A Brief History of Splines

February 01, 2015

This is our first post on a classic CG topic : splines. This post deals with the origin of the concept. We intend to show that some methods used today in computer modeling and design have roots in the 17th and 18th century. Splines were used for centuries A spline is a smooth curve defined by its control points. Nowadays, It is widely used in computer graphics. Historically, splines were first used in shipbuilding industries, as early as in the 1700s. Ship-designers used a device to model the splines, it’s called the spline-ducks or the spline-weights.

Spline-ducks

The spline-ducks is a flexible ruler made of thin wood or metal slat. Wood’s natural elasticity allows the strips to be flexible so they naturally provide an interpolation between the control points. Those control points are marked by weights called ducks (see the picture below). Computer aided design, Citroën and Renault Splines as we know them today were invented in the 1950s by two Frenchmen : A highly gifted mathematician working at Citroën and an engineer working at Renault. Both independently invented the same concepts. French automakers Citroën and Renault were the first to use computer aided design in the late 1950s.

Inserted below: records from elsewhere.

{"formula": "Co_5 on monolayer h-BN", "case": "putative global minimum, unreacted with the surface", "xc": "PBEsol", "remark": "the same calculation in r2SCAN+rVV10 missed its lab check; a cluster changed between flat and heaped in this method; the flat form may be barely stable, or a saddle; the flat form isn't level", "average adatom–adatom binding energy per atom of the cluster, isolated-adatom reference (positive = attractive) [eV]": 2.28, "E_(N−1) + E1 − EN (adsorbed clusters and isolated adatom) [eV]": 3.01, "formation energy per atom relative to the bulk metal [eV]": 2.64, "cohesive energy per atom of the adsorbed cluster, including its bonding to the surface, vs. free atoms (positive = bound) [eV]": 3.18, "fragmentation energy into adsorbed clusters of 3 and 2 atoms [eV]": 3.98}
{"formula": "3-atom Ta cluster on the clean buckled-dimer Si(100)-p(2×2) surface", "case": "putative global minimum, unreacted with the surface", "xc": "PBEsol", "remark": "the same calculation in r2SCAN+rVV10 missed its lab check; may include a change of the surface itself; an atom lies within the surface; rests on an intact structure that is metastable against reacting with the surface; the flat form isn't level", "average adatom–adatom binding energy per atom of the cluster, isolated-adatom reference (positive = attractive) [eV]": -0.05, "E_(N−1) + E1 − EN (adsorbed clusters and isolated adatom) [eV]": 0.59}
{"formula": "a 4-atom Rh cluster on α-cristobalite SiO2(101) with 4.9 Si-CH3 per nm²", "case": "lowest form found, unreacted with the surface", "xc": "rev-vdW-DF2", "remark": "the same calculation in r2SCAN+rVV10 missed its lab check; an atom lies within the surface; rests on an intact structure that is metastable against reacting with the surface", "average adatom–adatom binding energy per atom of the cluster, isolated-adatom reference (positive = attractive) [eV]": 1.48, "E_(N−1) + E1 − EN (adsorbed clusters and isolated adatom) [eV]": 2.99}
{"formula": "clean AlN(10-10) surface with an adsorbed Mn_6 cluster", "case": "putative global minimum, unreacted with the surface", "xc": "HSE06+D3(BJ)//r²SCAN+rVV10", "remark": "the same calculation in r2SCAN+rVV10 missed its lab check; a larger cell may hold a lower, longer shape; the program warned about an electronic state", "average adatom–adatom binding energy per atom of the cluster, isolated-adatom reference (positive = attractive) [eV]": 0.36, "cohesive energy per atom of the adsorbed cluster, including its bonding to the surface, vs. free atoms (positive = bound) [eV]": 2.44, "fragmentation energy into adsorbed clusters of 4 and 2 atoms [eV]": 0.73}
{"formula": "6-atom copper nucleus on clean θ-TaN(0001) (Ta-terminated)", "case": "putative global minimum, unreacted with the surface", "xc": "RPBE", "remark": "the same calculation in r2SCAN+rVV10 missed its lab check; a larger cell may hold a lower, longer shape", "average adatom–adatom binding energy per atom of the cluster, isolated-adatom reference (positive = attractive) [eV]": 0.12, "E_(N−1) + E1 − EN (adsorbed clusters and isolated adatom) [eV]": 0.17, "formation energy per atom relative to the bulk metal [eV]": -0.38, "cohesive energy per atom of the adsorbed cluster, including its bonding to the surface, vs. free atoms (positive = bound) [eV]": 3.42, "fragmentation energy into adsorbed clusters of 4 and 2 atoms [eV]": 0.30, "fragmentation energy into adsorbed clusters of 3 and 3 atoms [eV]": 0.29}
{"formula": "4-atom Cu cluster on Ru(0001), with a full layer of H in fcc hollows", "case": "putative global minimum, unreacted with the surface", "xc": "RPBE", "remark": "the same calculation in r2SCAN+rVV10 missed its lab check; rests on an intact structure that is metastable against reacting with the surface", "average adatom–adatom binding energy per atom of the cluster, isolated-adatom reference (positive = attractive) [eV]": 0.44, "E_(N−1) + E1 − EN (adsorbed clusters and isolated adatom) [eV]": 0.65, "formation energy per atom relative to the bulk metal [eV]": 0.71, "cohesive energy per atom of the adsorbed cluster, including its bonding to the surface, vs. free atoms (positive = bound) [eV]": 2.33, "fragmentation energy into adsorbed clusters of 2 and 2 atoms [eV]": 1.18}
{"formula": "Al6 cluster on Cu(100)", "case": "putative global minimum, unreacted with the surface", "xc": "RPBE", "remark": "the same calculation in r2SCAN+rVV10 missed its lab check; a larger cell may hold a lower, longer shape", "average adatom–adatom binding energy per atom of the cluster, isolated-adatom reference (positive = attractive) [eV]": 0.28, "E_(N−1) + E1 − EN (adsorbed clusters and isolated adatom) [eV]": 0.54, "formation energy per atom relative to the bulk metal [eV]": -0.16, "cohesive energy per atom of the adsorbed cluster, including its bonding to the surface, vs. free atoms (positive = bound) [eV]": 3.31, "fragmentation energy into adsorbed clusters of 4 and 2 atoms [eV]": 0.59, "fragmentation energy into adsorbed clusters of 3 and 3 atoms [eV]": 0.81}
{"formula": "supported Cu_3 cluster on W(110) with a half-monolayer (2×1) adlayer of O in 3-fold hollows", "case": "putative global minimum, unreacted with the surface", "xc": "RPBE", "remark": "the same calculation in r2SCAN+rVV10 missed its lab check", "average adatom–adatom binding energy per atom of the cluster, isolated-adatom reference (positive = attractive) [eV]": 0.18, "E_(N−1) + E1 − EN (adsorbed clusters and isolated adatom) [eV]": 0.29, "formation energy per atom relative to the bulk metal [eV]": 0.53, "cohesive energy per atom of the adsorbed cluster, including its bonding to the surface, vs. free atoms (positive = bound) [eV]": 2.51}
{"formula": "a 2-atom Rh cluster on TiN(111), with a full layer of NH in the places of the next N", "case": "lowest form found, unreacted with the surface", "xc": "PBEsol", "remark": "the same calculation in r2SCAN+rVV10 missed its lab check; rests on an intact structure that is metastable against reacting with the surface; an idealized termination; the flat form isn't level", "average adatom–adatom binding energy per atom of the cluster, isolated-adatom reference (positive = attractive) [eV]": -0.10, "E_(N−1) + E1 − EN (adsorbed clusters and isolated adatom) [eV]": -0.20, "formation energy per atom relative to the bulk metal [eV]": 3.14, "cohesive energy per atom of the adsorbed cluster, including its bonding to the surface, vs. free atoms (positive = bound) [eV]": 3.54}
{"formula": "a 6-atom Ag cluster on bare ZrN(100)", "case": "lowest form found, unreacted with the surface", "xc": "r²SCAN+rVV10", "remark": "this method missed its lab check; a larger cell may hold a lower, longer shape", "average adatom–adatom binding energy per atom of the cluster, isolated-adatom reference (positive = attractive) [eV]": 0.40, "formation energy per atom relative to the bulk metal [eV]": 0.65, "cohesive energy per atom of the adsorbed cluster, including its bonding to the surface, vs. free atoms (positive = bound) [eV]": 2.52, "fragmentation energy into adsorbed clusters of 4 and 2 atoms [eV]": 0.95, "fragmentation energy into adsorbed clusters of 3 and 3 atoms [eV]": 1.19}
{"formula": "Cu_2 cluster on the clean α-Al2O3(0001) surface", "case": "putative global minimum, unreacted with the surface", "xc": "rev-vdW-DF2", "remark": "the same calculation in r2SCAN+rVV10 missed its lab check; the flat form isn't level", "average adatom–adatom binding energy per atom of the cluster, isolated-adatom reference (positive = attractive) [eV]": 1.05, "E_(N−1) + E1 − EN (adsorbed clusters and isolated adatom) [eV]": 2.10, "formation energy per atom relative to the bulk metal [eV]": 1.48, "cohesive energy per atom of the adsorbed cluster, including its bonding to the surface, vs. free atoms (positive = bound) [eV]": 2.12}
{"formula": "clean MgO(100) surface with an adsorbed Cu_5 cluster", "case": "putative global minimum, unreacted with the surface", "xc": "rev-vdW-DF2", "remark": "the same calculation in r2SCAN+rVV10 missed its lab check", "average adatom–adatom binding energy per atom of the cluster, isolated-adatom reference (positive = attractive) [eV]": 1.12, "E_(N−1) + E1 − EN (adsorbed clusters and isolated adatom) [eV]": 1.37, "formation energy per atom relative to the bulk metal [eV]": 1.43, "cohesive energy per atom of the adsorbed cluster, including its bonding to the surface, vs. free atoms (positive = bound) [eV]": 2.17, "fragmentation energy into adsorbed clusters of 3 and 2 atoms [eV]": 1.50}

Simulation summary

LAK on r2SCAN geometries predicts that a Ga atom (neighbours O at 1.85, 1.85, 1.87 and 1.88 Å; nearest metal Ga at 3.09 Å; 4.12 Å from the defect) at an O vacancy (charge +1; the missing O was bonded to 3 Ga; nearest metals Ga at 1.8 Å, Ga at 2.1 Å, Ga at 3.0 Å, Ga at 3.2 Å and Ga at 3.3 Å) in Ga2O3 in the amorphous state (remark: not checked against measurements; a learned potential made the glass; the isotropic part lacks core polarization; this form is never the stable one in HSE06) has an isotropic ⁶⁹Ga hyperfine coupling of 36.8 MHz, a principal ⁶⁹Ga hyperfine value (smallest in size) of 34.8 MHz, a principal ⁶⁹Ga hyperfine value (middle in size) of 35.3 MHz and a principal ⁶⁹Ga hyperfine value (largest in size) of 40.2 MHz. r²SCAN gives a Ga atom (neighbours O at 1.84, 1.86, 1.88 and 1.88 Å; nearest metal In at 3.06 Å; 2.42 Å from the defect) at an O vacancy holding two H (charge +1; as two H on metals; the missing O was bonded to 2 In, 1 Ga and 1 Zn; nearest metals Ga at 1.7 Å, Zn at 2.0 Å, In at 2.6 Å, In at 2.9 Å and Ga at 3.1 Å) in reduced-density amorphous InGaZnO4 (ρ = 5.53 g cm⁻³) (remark: a learned potential made the glass; the structure isn't a minimum in HSE06; this method's Ga and In couplings were 30 to 70% too small in two measured radicals; the isotropic part lacks core polarization; this form is never the stable one in HSE06) an isotropic ⁶⁹Ga hyperfine coupling of -55.5 MHz, a principal ⁶⁹Ga hyperfine value (smallest in size) of -53.3 MHz, a principal ⁶⁹Ga hyperfine value (middle in size) of -55.6 MHz and a principal ⁶⁹Ga hyperfine value (largest in size) of -57.7 MHz.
DFT results

Q: What does DFT-r2SCAN give for chlorine at the Σ27 (115)[1-10] symmetric tilt boundary in face-centered cubic copper (solute on the Cu site 0.7 Å away from the interface plane, boundary area of 1.00 nm² per solute atom) (remark: this method missed its lab check)?
A: The E$_{seg}$ relative to a substitutional site in bulk Cu (negative if bound) is -0.30 eV.

Task: estimate the DFT-HSE06 result for interstitial oxygen near the interfaces of a HfO$_2$/SiO$_2$ bilayer dielectric on Si(001) (0.8 Å into the Si from interface 1, the upper (001) face of Si against SiO2, bonded to 2 Si at charge 0) (remark: one site in one model; shallow levels aren't counted).
Answer: equilibrium charge state for any Fermi level position in the Si gap 0.00 e

Q: What does transition-state theory on r2SCAN+rVV10 give for HfCl4 adsorbed on amorphous HfO$_2$ with no terminating surface groups (1.19 nm² supercell, gas pressure 10 Pa) (remark: one patch of a glass that a learned potential made; the adsorbed molecule has a nearly broken bond)?
A: The common logarithm of the fraction of sites occupied by the intact molecule at equilibrium at 250 °C, disregarding reactions is 0.0.

Q: What does r2SCAN on r2SCAN+rVV10 geometries give for a surface Ni atom (bonded to 4 Si, and to Cl of the adsorbate; 0.2 Å above the adsorbate-free surface's top heavy atom) beside reacted SiH2Cl2 (split into ClH2Si (on Ni and Si) and Cl (on Si)) on pristine NiSi(010) in the Pnma setting with b as the smallest lattice parameter (surface coverage 0.89 nm⁻²) (remark: the thin slab distorts; the surface is metastable, as it has a lower form; other products may be lower)?
A: The net Bader charge of the nickel atom in the ground state is -0.37 e and the QTAIM charge of Ni in the presence of the core hole, including the hole's charge is 0.01 e.

Q: What does r2SCAN+rVV10 give for the reaction Si-H + H2S → Si-SH + H2 of one molecule with one Si-H bond in hydrogenated amorphous silicon nitride (SiN:H) with 20% H (modelled as Si44N62H26) (at one 1.48 Å bond picked for a low transition state, with the attacked Si bonded to 1 H and 3 N, and the leaving H to 1 Si, with the molecule beside it, before it reacts) (remark: the glass is a bond-switching model)?
A: The net charge on the attacked Si by Bader partitioning is 2.99 e, the partial charge (Bader) on the leaving H is -0.68 e, the net Bader charge on the reacting molecule's S is -0.09 e and the q$_{Bader}$(transferred H) is 0.01 e.

Task: estimate the DD-PBE0 on HSE06 geometries result for a H–F defect pair (H$_{\mathrm{i}}$–F$_{\mathrm{O}}$) in corundum (Al$_2$O$_3$) (q = -1, S = 1/2, approximately C1 symmetry) (remark: this charge is never the stable one).
Answer: total aluminum spin population 0.52 electrons, total fluorine spin population 0.07 electrons, total hydrogen spin population 0.14 electrons and total oxygen spin population 0.26 electrons

Q: What does r2SCAN+rVV10 give for ZrO$_2$ in the polar orthorhombic Pca2₁ phase with Y on 6.25% of the cation sublattice, layered by filling adjacent cation planes ⊥ b in turn, and charge-compensating vacancies on 1.56% of O sites (σ = 0, Zr$_{30}$Y$_2$O$_{63}$ simulation cell, monodomain, direction 1 = longest axis, direction 3 = +P defined from the fluorite structure) (remark: not checked against measurements)?
A: The piezoelectric coefficient e$_{33}$ is -1.72 C m⁻², the piezoelectric coefficient e$_{31}$ is -1.45 C m⁻², the piezoelectric coefficient e$_{32}$ is -1.94 C m⁻², the piezoelectric coefficient e$_{15}$ is -0.21 C m⁻² and the piezoelectric coefficient e$_{24}$ is 0.71 C m⁻².

Task: estimate the r2SCAN+rVV10 result for a surface W atom (bonded to 10 W, and to Si of the adsorbate; 0.1 Å above the adsorbate-free surface's top heavy atom) beside reacted SiH2I2 (split into SiH2 (on W) and 2 × I (on W)) on clean W(110) surface (surface coverage 0.88 nm⁻²) (remark: other products may be lower).
Answer: shortest W–W bond 2.72 Å, longest W–W bond 3.19 Å and interatomic distance of the W-Si bond (substrate to adsorbate) 2.67 Å

Q: What does PBE0-D3(BJ)//ωB97X-D3(BJ) give for vapor-phase HCHO addition to MoO$_2$Br$_2$ producing Mo(HCOO)(OH)Br$_2$ (remark: not checked against measurements)?
A: The relative enthalpy ΔH of the singlet TS in step 2 of 2 at 298 K (separated reactants as zero) is 179.8 kJ/mol.

Task: estimate the binary-encounter-Bethe (BEB) theory on Hartree-Fock orbitals with an ωB97M-V threshold result for gaseous TiI2 (name: titanium diiodide) (remark: not checked against measurements; Hartree-Fock's electronic state may differ from DFT's).
Answer: peak value of the total electron ionisation cross-section Q$_{ion}$ 15.8 Å² and position of the maximum in the electron ionisation cross-section 50 eV

Task: estimate the r2SCAN with HSE06 band edges result for interstitial Cl in wurtzite InN (P63mc) (with chemical potentials relative to the elements of -1.95 eV for Cl) (remark: an unsure finite-size correction; a lower state may be missing; not checked against measurements).
Answer: E$_{form}$ at the VBM (q = +1) 3.90 eV and ΔH$_f$ (E$_F$ = E$_{VBM}$ + E$_g$/2) 4.24 eV

Task: estimate the RPBE-D3//r2SCAN+rVV10 result for aniline adsorbed on amorphous SiO2 with 4.1 F per nm² (non-dissociative adsorption, θ = 0.69 nm⁻²) (remark: not checked against measurements; one small patch, and a learned potential made the glass; the surface is metastable, as it has a lower form).
Answer: adsorption energy E$_{ads}$ (negative = exothermic) -0.61 eV

Task: estimate the DFT-r2SCAN result for a B interstitial defect (B$_{\mathrm{i}}$) in Si (defect charge of +1).
Answer: on-site IFC of B (softest axis) 6.5 eV/Å², B self-force constant in the principal direction of intermediate stiffness 6.5 eV/Å² and largest eigenvalue of the on-site force-constant matrix of B 18.3 eV/Å²

Q: What does r2SCAN+rVV10 give for one Hf atom on free-standing monolayer 1H-WS2 with a vacancy of one W and all its six S neighbours (where it lands)?
A: The Hf Bader charge is 1.37 e, the local magnetic moment on the Hf atom from Hirshfeld partitioning is 0.05 μ_B, the net magnetic moment (spin) is 2 μ_B and the r$_{min}$(Hf–W) is 3.07 Å.

Task: estimate the r2SCAN + defect scattering theory result for Mo5Si3 (I4/mcm) (remark: not checked against measurements; this defect holds the excess only below a site fraction of about 9e-07 at 400 °C).
Answer: residual resistivity per atomic per cent of excess Si, compensated by vacant 4b Mo sites, infinite-dilution limit 113 μΩ-cm

Task: estimate the DFT-r2SCAN result for interstitial hydrogen in amorphous indium gallium oxide (In:Ga = 1:1) (averaged over O sites with 2 In + 1 Ga neighbours) (remark: a learned potential made the glass; not checked against measurements).
Answer: ΔE relative to the O-site average, q = +1 -0.18 eV

Task: estimate the B2GP-PLYP-D3(BJ)//ωB97X-D3(BJ) result for gaseous AsBr2⁻ (singlet, anion of: arsenic dibromide) (remark: a ground state's spin is unsure).
Answer: singlet–triplet splitting ΔE$_{ST}$ (triplet minus singlet, no ZPE) 0.01 eV

Task: estimate the HSE06 on r2SCAN geometries result for a Zn atom (bonded to 4 O; 3.59 Å from the defect) at an O vacancy holding one H (charge +1; as H on metal; the missing O was bonded to 1 In, 1 Ga and 1 Zn; nearest metals Ga at 1.8 Å, In at 2.0 Å, Zn at 2.8 Å, In at 3.4 Å and Zn at 3.7 Å) in a-In–Ga–Zn–O with cation ratio In:Ga:Zn = 5:1:6 (remark: such values missed their lab check; a learned potential made the glass; the sign means little, as η is near 1).
Answer: ⁶⁷Zn NQCC (C_Q) 18.7 MHz

Task: estimate the harmonic transition-state theory on rev-vdW-DF2 result for the reaction AlH(N(CH3)2)* → AlH* + N(CH3)2* on Al-terminated Al3Ta(110) (remark: this method missed its lab check on barriers).
Answer: log10 of the forward rate constant in s⁻¹ at 200 °C 2.7, log10 of the forward rate constant in s⁻¹ at 300 °C 4.5, log10 of the forward rate constant in s⁻¹ at 400 °C 5.7 and common logarithm of the rate constant of the back reaction in s⁻¹ per site, at 300 °C and unit coverages 8.9

Q: What does r2SCAN+rVV10 give for wurtzite AlN with In on 8.33% of the cation sites ((0001) film at 0% biaxial strain, one quasi-random Al44In4N48 cell, uniform polarization reversal through the layered hexagonal structure)?
A: The saddle-point volume per cation site is 19.29 Å3, the transition-state c/a ratio is 1.441 and the calculated band gap (at the transition state) is 3.5 eV.

Task: estimate the r2SCAN+rVV10 result for cation-deficient wurtzite AlN with 2.08% of cation sites vacant to compensate Zr on 6.25% of cation sites ((0001) film, +3% epitaxial strain, one Al$_{44}$Zr$_3$N$_{48}$ SQS supercell, single-domain state).
Answer: clamped-ion piezoelectric coefficient e33 -0.24 C m⁻², internal-strain part of the piezoelectric stress constant e33 3.00 C m⁻² and clamped-ion elastic stiffness constant c33 390 GPa

Q: What does r2SCAN with semicore states give for an O atom (bonded to 2 In and 2 Zn at 1.91 to 2.25 Å) in a-In–Ga–Zn–O with cation ratio In:Ga:Zn = 5:1:3 (quenched, defect-free, sample ID 4) (remark: such values missed their lab check; a learned potential made the glass)?
A: The ¹⁷O quadrupolar coupling constant C_Q is -2.36 MHz.

Task: estimate the r2SCAN+rVV10//rev-vdW-DF2 result for the reaction of the adsorbed tetramethylethylenediamine complex Ni(tmeda)Cl$_2$ with adsorbed AlH$_2$ to yield the adsorbates Ni(tmeda)Cl and AlH$_2$Cl on NiAl(110) terminated by aluminum and nickel (tmeda: tetramethylethylenediamine) (remark: the same calculation in rev-vdW-DF2 missed its lab check; the saddle is only one stage's, and another may be higher; DFT didn't follow the whole path).
Answer: barrier height from the separately adsorbed reactants 0.29 eV

Q: What does HSE06 on r2SCAN geometries give for an O atom (bonded to 1 In and 3 Zn; 2.68 Å from the defect) at an O vacancy (charge +2; the missing O was bonded to 1 In and 3 Zn; nearest metals Zn at 2.0 Å, In at 2.2 Å, Zn at 2.4 Å, Zn at 2.7 Å and Zn at 3.3 Å) in InGaZnO$_4$ with an amorphous structure (remark: such values missed their lab check; a learned potential made the glass; includes a lasting rearrangement of the glass)?
A: The ¹⁷O quadrupolar coupling constant C_Q is 3.06 MHz.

Citroën introduced many innovations in the design and the prototyping of models. Paul de Casteljau, a French mathematician, while working at Citroën, developed an algorithm for evaluating calculations on a certain family of curves. The results obtained were not published for about 15 years. Pierre Bézier, Renault’s Head of Design independently invented Bézier polynomials for evaluating curves and used the results in CAD.